Allow me to introduce you to B.V. Larson, who creamed my sales even though he had none of the above. I noticed him a year or so ago, with his ebook Mech.
But better to let him tell you in his own words. Here's Larson:
My ebook odyssey began in April 2010, when I rediscovered Joe’s blog (thanks again, Joe) and read about how well he was doing on Amazon. I decided to give it a try after many years of firing blindly at New York.
I’d been successful in non-fiction (have a textbook series), but I’d never managed more than a few pro short story sales in fiction. I’ve actually had three agents and many “rewrite this” and “almosts” with editors.
When I started ebooking I’d never laid eyes on a Kindle, but by the end of May I had two books up and 7 big sales. Things grew rapidly from there, and over the last six months I've had over 100,000 PAID ebook sales, including 26,000 in December and 38,000 in January. Most of these sales were for $2.99.
I did it all without a fan-base or a web-presence.

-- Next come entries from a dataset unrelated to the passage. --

Simulation summary

mBEEF predicts that Ca2Cu2GeSi [P-6m2, no. 187] (remark: doubtful: it relaxed to a cell whose proportions differ from the given one's by over 8%) has a density of states within about 0.2 eV of the Fermi level of 0.665 states/eV per atom.
r2SCAN meta-GGA gives alpha-elemental tin (-2.4% (001) biaxial strain) a density of states within about 0.2 eV of the Fermi level of 0.029 states/eV per atom, an energy relative to the unstrained cell of 9.327 meV/atom and a mean in-plane stress, positive in tension of -1.820 GPa.
r2SCAN+D3(BJ)-ATM gives InN2SnZr4 [P-6m2, no. 187] a density of states within about 0.2 eV of the Fermi level of 0.430 states/eV per atom.
DFT (PBEsol) gives CoPtMn [Imm2] (remark: doubtful) a density of states within about 0.2 eV of the Fermi level of 1.226 states/eV per atom, a mean Fermi velocity of 2.885 10⁵ m/s, a spin polarisation near the Fermi level of 37.95 %, a shear modulus (Hill average) of 128.3 GPa, a Young's modulus (Hill average) of 313.5 GPa and a largest spin moment on one atom of 2.225 μB.
PBEsol+SOC predicts that CHfZr2 [Cmmm, no. 65] has a density of states within about 0.2 eV of the Fermi level of 0.606 states/eV per atom.
optB88-vdW gives Mo4ZnAlC2 [P-6m2] a density of states within about 0.2 eV of the Fermi level of 0.503 states/eV per atom.
HSE12 predicts that InScZr [I4mm, no. 107] has a density of states within about 0.2 eV of the Fermi level of 0.437 states/eV per atom and a mean Fermi velocity of 5.139 10⁵ m/s.
vdW-DF3-opt1 predicts that Rh6ScZr [P4/mmm, no. 123] has a density of states within about 0.2 eV of the Fermi level of 0.936 states/eV per atom.
r2SCAN+SOC predicts that CuIn3Sr2 [Cm, no. 8] (at the lattice parameters of Sr2AuIn3) has a density of states within about 0.2 eV of the Fermi level of 0.506 states/eV per atom.
DFT (PBEsol) predicts that HfAu4 [I4/m] (+1% uniaxial strain along [001]) has a density of states within about 0.2 eV of the Fermi level of 0.298 states/eV per atom, an energy relative to the unstrained cell of 0.290 meV/atom and a uniaxial stress, positive in tension of 0.612 GPa.
HSE06 hybrid DFT predicts that NbIr [Cmcm] has a density of states within about 0.2 eV of the Fermi level of 0.521 states/eV per atom and a mean Fermi velocity of 4.890 10⁵ m/s.
HSE06 hybrid DFT predicts that Ni3Sn-type LaAl3 [P63/mmc] (remark: doubtful) has a density of states within about 0.2 eV of the Fermi level of 0.281 states/eV per atom.
HSE06 hybrid DFT gives HfNi [P4/nmm] a density of states within about 0.2 eV of the Fermi level of 0.861 states/eV per atom and a mean Fermi velocity of 2.290 10⁵ m/s.
HSE06 hybrid DFT predicts that C2Ge3Sn [Cm, no. 8] (under 2 GPa pressure) has a density of states within about 0.2 eV of the Fermi level of 0.251 states/eV per atom.
r2SCAN meta-GGA gives Al3Cu3NbTa [P4mm, no. 99] a density of states within about 0.2 eV of the Fermi level of 0.477 states/eV per atom.
LDA (VWN) predicts that MgSm2Y [P4mm, no. 99] has a density of states within about 0.2 eV of the Fermi level of 6.310 states/eV per atom, a mean Fermi velocity of 0.516 10⁵ m/s, a spin polarisation near the Fermi level of 80.69 % and a largest spin moment on one atom of 5.843 μB.
MS0 gives Bi2LaMgNi2 [P-3m1, no. 164] a density of states within about 0.2 eV of the Fermi level of 0.491 states/eV per atom.
OFR2 gives GaOSr3 [Pm-3m, no. 221] a density of states within about 0.2 eV of the Fermi level of 0.964 states/eV per atom.
HSE06 hybrid DFT gives HfN4NbRu2 [P3m1, no. 156] a density of states within about 0.2 eV of the Fermi level of 0.320 states/eV per atom.
WC predicts that AgCa3Sn2 [P4/mmm, no. 123] has a density of states within about 0.2 eV of the Fermi level of 0.481 states/eV per atom.
PBEsol+SOC predicts that Al2CuIr [Fm-3m, no. 225] has a density of states within about 0.2 eV of the Fermi level of 0.367 states/eV per atom.
r2SCAN meta-GGA predicts that Heusler MgNi2Sb has a density of states within about 0.2 eV of the Fermi level of 0.397 states/eV per atom and a mean Fermi velocity of 6.583 10⁵ m/s.
DFT (PBEsol) predicts that BaInPtSn2 [Imm2, no. 44] (+1.6% biaxial (001) strain at constant perpendicular cell length) has a density of states within about 0.2 eV of the Fermi level of 0.422 states/eV per atom, an energy relative to the unstrained cell of 5.834 meV/atom and a mean in-plane stress, positive in tension of 2.110 GPa.
HSE06 hybrid DFT predicts that CGa2Ti6 [P4/mmm, no. 123] (-1% uniaxial strain parallel to [001]) has a density of states within about 0.2 eV of the Fermi level of 0.637 states/eV per atom, an energy relative to the unstrained cell of 0.812 meV/atom and a uniaxial stress, positive in tension of -1.687 GPa.
optB88-vdW+SOC gives Ni4N (tetranickel nitride) [Pm-3m, no. 221] (+1.2% (001) biaxial strain) a density of states within about 0.2 eV of the Fermi level of 1.628 states/eV per atom, a largest spin moment on one atom of 0.620 μB and a largest orbital moment on one atom, in size of 0.098 μB.
rMS-RPBEl predicts that PtAu2Zn [P4/mmm] (on the lattice of NiAu2Zn) has a density of states within about 0.2 eV of the Fermi level of 0.225 states/eV per atom.
N12 predicts that C2NbTa3 [Pm, no. 6] has a density of states within about 0.2 eV of the Fermi level of 0.259 states/eV per atom.
DFT (PBEsol) predicts that Li2PtSb [F-43m, no. 216] has a density of states within about 0.2 eV of the Fermi level of 0.300 states/eV per atom, a mean Fermi velocity of 8.319 10⁵ m/s, a Drude plasma energy (mean over directions) of 6.124 eV and a resistivity times mean free path, ρλ (mean over directions) of 11.48 10⁻¹⁶ Ω m².
WC gives WC-type molybdenum monophosphide (+1.5% (0001) biaxial strain) a density of states within about 0.2 eV of the Fermi level of 0.432 states/eV per atom, a mean Fermi velocity of 5.729 10⁵ m/s, an energy relative to the unstrained cell of 7.628 meV/atom and a mean in-plane stress, positive in tension of 5.389 GPa.
r2SCAN meta-GGA gives Co2NbRu [P4/mmm, no. 123] a density of states within about 0.2 eV of the Fermi level of 0.911 states/eV per atom, a mean Fermi velocity of 3.512 10⁵ m/s, a shear modulus (Hill average) of 135.0 GPa, a Young's modulus (Hill average) of 346.5 GPa, an elastic constant C11 of 382.7 GPa and an elastic constant C12 of 239.1 GPa.
LDA (VWN) gives AlNbV [Imma, no. 74] a density of states within about 0.2 eV of the Fermi level of 0.944 states/eV per atom.
rSCAN gives GeV [P213, no. 198] a density of states within about 0.2 eV of the Fermi level of 0.486 states/eV per atom.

I had nothing going for me other than determination, a pile of unsold manuscripts and a willingness to adapt.
My point is: Indies can succeed.
In January, Amazon made me their first "Featured Author" in the new DTP newsletter. I've had a few calls from publishers and the like, but I've stayed completely independent thus far. I’m not philosophically opposed to working with traditional publishing. I take a business-like view: if someone can convince me that signing a deal with them is worthwhile, I’ll sign it. This is best done mathematically, however, not with slogans and promises of glory.
On the personal side, no one is more stunned by my success than I am. In truth, I’m feeling my way through this new universe. I feel like it’s 1993 and I just figured out how to make a website. The world is wide open at this point.

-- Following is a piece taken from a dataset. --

Computed values

When a (11-20)-oriented surface of trigonal GaAlNP (space group P3m1, no. 156) (3.5 Å film) is calculated with HSE06, the valence band maximum below the vacuum level is 6.17 eV. When a (11-20)-oriented surface of rhombohedral Pb2SSe (space group R-3m, no. 166) (4.2 Å film) is calculated with PBE+rVV10L (remark: doubtful: it includes the strain energy of another functional's geometry), the surface formation energy is 0.33 J/m2. We ran PBEsol on a neutral Si vacancy (site 1 of 2) in CaZrCo4Si4 (space group C2/m) (30-atom cell) and found that its mean outward displacement of first-shell atoms from the defect site is -0.077 Å and its max. displacement of host atoms is 0.163 Å. We ran LDA on a (11-20)-oriented surface of rhombohedral ZrTaC2 (space group R-3m, no. 166) (8.0 Å film) and found that its density of states N(E) averaged over approximately EF ± 0.2 eV is 0.293 states/eV per atom. We ran LDA on a neutral Mg vacancy in orthorhombic MgGeN2 (space group Pna21) (32-atom cell) and found that its calculated widest gap in the density of states around EF is 2.545 eV and its calculated gap between the highest occupied and lowest unoccupied levels is 0.000 eV. Experimentally, MgGeN2 (Pna21) has a band gap of 4.28 eV (film, optical transmittance). We ran r2SCAN on a neutral missing zinc atom (v_Zn) in tetragonal Mg3Zn2O5 (space group I4/mmm, no. 139) (50-atom cell) and found that its mean outward displacement of first-shell atoms from the defect site is 0.144 Å and its max. displacement of host atoms is 0.172 Å. We ran EAM (force field) on monoclinic NiCuAl (space group Cm, no. 8) (remark: doubtful: it relaxed to a cell whose proportions differ from the given one's by over 8%) and found that its bulk elastic modulus is 70 GPa. When a neutral As-on-Cd antisite in SrCdZnAs2 (space group P3m1) (45-atom cell, from the pure elements) is calculated with PBE+D3 (remark: doubtful: it includes the strain energy of another functional's geometry), the energy of formation is 1.54 eV. When orthorhombic ZnScGaO4 (space group Imma, no. 74) is calculated with MACE-MPA-0+D3(BJ) (machine-learned potential), the GH is 70.67 GPa, the modulus of elasticity (Hill average) is 186.7 GPa, the highest Gamma-point phonon wavenumber of the calculated cell is 640.6 1/cm, the alloy formation enthalpy from the Fd-3m parent compounds ZnGa2O4 and ZnSc2O4 is 34.20 meV atom⁻¹, the isotropic Poisson ratio (VRH) is 0.321 and the longitudinal sound speed in the polycrystalline material is 7.250 km/s. We ran PBEsol on orthorhombic CoNiCu (space group Imm2, no. 44) and found that its a is 2.459 Å, its cell parameter along the b axis is 3.520 Å, its lattice parameter c is 7.412 Å, its mass per unit volume is 9.378 g cm⁻³, its average nearest-neighbor distance is 2.450 Å and its minimum interatomic distance is 2.449 Å. When monoclinic NbWGeSi3 (space group Pm, no. 6) is calculated with PBEsol, the density of states N(E) averaged over approximately EF ± 0.4 eV is 0.267 states/eV per atom. When TiPdGe (space group P-62m) is calculated with PBE, the volume is 15.9 Å^3/atom. In the lab, TiPdGe (P-62m) shows a volume of 15.52 Å³/atom (293 K, diffraction). We ran PBE on tetragonal ReMoO6 (space group P4/mmm, no. 123) and found that its density of states N(E) averaged over approximately EF ± 0.4 eV is 0.164 states/eV per atom. When an antimony atom occupying a sulfur lattice site (Sb_S) in trigonal Pt2SSe3 (space group P3m1, no. 156) (1 in 4) is calculated with r²SCAN+rVV10, the density of states N(E) averaged over approximately EF ± 0.4 eV is 0.207 states/eV per atom. We ran PBEsol on a (0 1 0)-oriented surface of orthorhombic NiCu2 (space group Immm, no. 71) (3.5 Å film) and found that its surface formation energy is 2.12 J/m2. We ran HSE03 on a lanthanum atom occupying a scandium lattice site (La_Sc) in elpasolite Cs2NaScCl6 (1 in 4) and found that its calculated widest gap in the density of states around EF is 5.376 eV and its calculated gap between the highest occupied and lowest unoccupied levels is 5.376 eV.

Things are very likely to become dramatic in this industry. I seriously see the current publishing structure as unsupportable. Tech has a way of doing that (look it up in an econ book, it’s called “creative destruction”). There is bound to be a period of turmoil when new business methods are applied. Hardest hit will be those who can’t adapt, like silent movie stars trying to find work in “talkies”. Or like radio stars trying to make the transition to TV. Writers and actors were once paid a salary by movie studios. Things change.
By 2020, I would be very surprised if printed materials weren’t the exception, rather than the rule. If you don’t believe me, take a look at that MP3 player in your pocket and ask yourself how many CDs, cassette tapes or 8-tracks you’ve bought lately.

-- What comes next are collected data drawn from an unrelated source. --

MgCdPd3Si (space group R3m, No. 160), -1.6% [1-100] uniaxial strain by PBEsol => volume 16 Å³ per atom
Pb2TeCl2 (space group P-3m1, No. 164) by HSE06 => calculated smallest direct gap 2.076 eV
CuGeTe (space group Pmn2_1, No. 31) by r2SCAN+SOC => formation energy 0.1 eV per atom
La2MgO2 (space group I4/mmm) by PBEsol => volume 23 Å³ per atom
BaMg4La (space group F-43m, No. 216) by HSE12 => calculated band gap 0.0 eV
Cs2PdC2 (space group P-3m1, No. 164) by PET-MAD-S 1.6+D3(BJ) (machine-learned potential) => volume 29 Å³ per atom [lab value: volume = 29.02 Å³/atom (diffraction)]
ErAl2 (space group P6/mmm, No. 191) by PBEsol+SOC (remark: doubtful) => density of states within about 0.2 eV of the Fermi level 2.625 states/eV per atom
RbIO3 (space group R3m) by HSE06 => calculated smallest direct gap 3.949 eV [lab value: band gap = 4.0 eV (powder)]
ordered K0.5Na0.5AgC2N2 (space group P2/m, No. 10) by AM05 => volume 22 Å³ per atom
Al4P3As (space group P3m1) by PBEsol => static dielectric constant 11
In3AlSbAs3 (space group Pmm2) by PBEsol (remark: without LO-TO splitting) => highest zone-center phonon frequency 322 cm⁻¹
Pt3Au2Cu (space group P-3m1, No. 164) by HSE06 => volume 15 Å³ per atom
ordered Zr0.5Ti0.5AuAl (space group C2/m, No. 12) by HSE06 => density of states within about 0.4 eV of the Fermi level 0.565 states/eV per atom, highest zone-centre vibration of the computed cell 342.3 cm⁻¹
AsSeCl (space group C2/m), at 3 GPa by LDA (remark: without LO-TO splitting) => highest zone-center phonon frequency 296 cm⁻¹
Ti4Pt4In2BiSb (space group I-4, No. 82) by AM05 => formation energy -0.7 eV per atom
MnGaAl (space group P4_2/mmc, No. 131) by PBEsol => bulk modulus 114 GPa
Lu2TiNbGe2 (space group P-4m2, No. 115) by PBEsol => volume 19 Å³ per atom
ZnCN2 (space group R-3m, No. 166) by GLLB-SC (remark: doubtful) => hole mass (harmonic mean over directions) 0.899 m_e
ordered Mg0.4Hg0.6Se0.2Te0.8 (space group R3m, No. 160), in the Mg2Hg3STe4 lattice by MACE-MPA-0 (machine-learned potential) => lowest optical phonon at the zone centre (negative if imaginary) 16.84 cm⁻¹
RbFeTe2 (space group C2/c) by GAM => hole mass (harmonic mean over directions) 0.843 m_e, largest spin moment on one atom 3.264 μB
TiNbSi2As2 (space group P4mm, No. 99) by TPSS => density of states within about 0.2 eV of the Fermi level 0.308 states/eV per atom
MgZrN2 (space group R-3m, No. 166), under biaxial strain of +2% in the (0001) plane, other dimensions fixed by HLE17 => calculated band gap 1.5 eV
Ag2CuAl3 (space group P-3m1, No. 164) by r2SCAN => density of states within about 0.2 eV of the Fermi level 0.345 states/eV per atom, Drude plasma energy (mean over directions) 6.932 eV, Drude plasma energy (in the basal plane) 7.036 eV, Drude plasma energy (along c) 6.719 eV, resistivity times mean free path, ρλ (mean over directions) 9.929 10⁻¹⁶ Ω m², resistivity times mean free path, ρλ (in the basal plane) 9.636 10⁻¹⁶ Ω m²
chalcopyrite ZnSiP2 (space group I-42d) by HSE06 => calculated band gap 2.0 eV [lab value: band gap = 2.07 eV (experimental pseudodirect gap quoted from Landolt-Börnstein)]
In4PSb3 (space group R3m), -3% biaxial strain in the (0001) plane by r2SCAN+SOC (remark: doubtful: the gap is so narrow that the bands may be crossed or inverted) => calculated smallest direct gap 0.021 eV
ordered Hf0.75Zr0.25TaN (space group I4mm, No. 107) by PET-OMat-S (machine-learned potential) => bulk modulus 212 GPa
Ni5Ge (space group Cmmm, No. 65), in the Ni5Si lattice by PBEsol => density of states within about 0.2 eV of the Fermi level 1.297 states/eV per atom, spin polarisation near the Fermi level -5.73 %, largest spin moment on one atom 0.039 μB
HfTi2Au9 (space group P-3m1, No. 164) by r2SCAN => density 15.84 g/cm³, mean distance to the nearest neighbour 2.918 Å, lattice constant a 5.879 Å, lattice constant c 7.167 Å, mean distance from Ti to its 12 nearest neighbours 2.935 Å, mean distance from Hf to its 12 nearest neighbours 2.936 Å
Na3As (space group Pm-3m, No. 221) by PBEsol (remark: without LO-TO splitting) => highest zone-center phonon frequency 251 cm⁻¹
HgGaAlS3Se (space group P1) by PBEsol => bulk modulus 40 GPa
LaZnSi (space group Imma, No. 74) by MACE-MPA-0 (machine-learned potential) => bulk modulus 68 GPa
Ti3Au (space group P4/mmm, No. 123) by BEEF-vdW (remark: without LO-TO splitting) => highest zone-center phonon frequency 278 cm⁻¹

Logically, the most indispensable individual is the creator of the content in any industry. Authors are the factories, and therefore we are the one thing that can’t be eliminated. Who was that publisher who famously said: “This would be a great business if it weren’t for the authors”? Such attitudes must be rethought.
The two things you have to have in this business are the author and the reader, so the real stress will fall on the packagers and distributors in between us. My goal is to stay calm and focus on my work. I’m only concerned about my readers. If I keep them happy, they will keep me happy.
There are a thousand useful pieces of advice right here on this website. I won’t repeat them. But I will tell you my guiding light: writing is all about the reader. I never sit down and start out thinking about “what I’d like to write.” I start out with what I’d like to read. I’m even more interested in what others would like to read. I think about the reader all the time—where they are in their minds, where they want to go next—then I write until they get there. Writing is not about me. It’s about my readers.
Joe sez: First of all, I'm staggered and thrilled Larson has sold so well. He's the perfect example of what I've been talking about. Write good books at fair prices and publish a bunch of them and you'll sell even if no one knows who you are.
I also say that the cover art must be good. While I like the cover art for Mech, I'm not too keen on some of Larson's other book covers. But then, I'm not hot for Amanda Hocking's covers either, and those haven't seemed to hurt her sales.
This leads to an interesting conclusion. Larson has sold 100,000 ebooks. But that doesn't mean he has 100,000 fans. He might only have 6000 fans. But these fans could have each bought his entire oeuvre, 18 ebooks.
If you're writing good books that fans enjoy, they'll seek out more of your work. The more of your work you have available, the more chances you'll have to discover new fans. It's like constantly making your fishing net bigger. The bigger the net, the more fish you'll snare.
For those writers who are wondering why they haven't had decent sales, my answer is: write more.
In fact, that's always been the answer for writers, no matter what their goals are.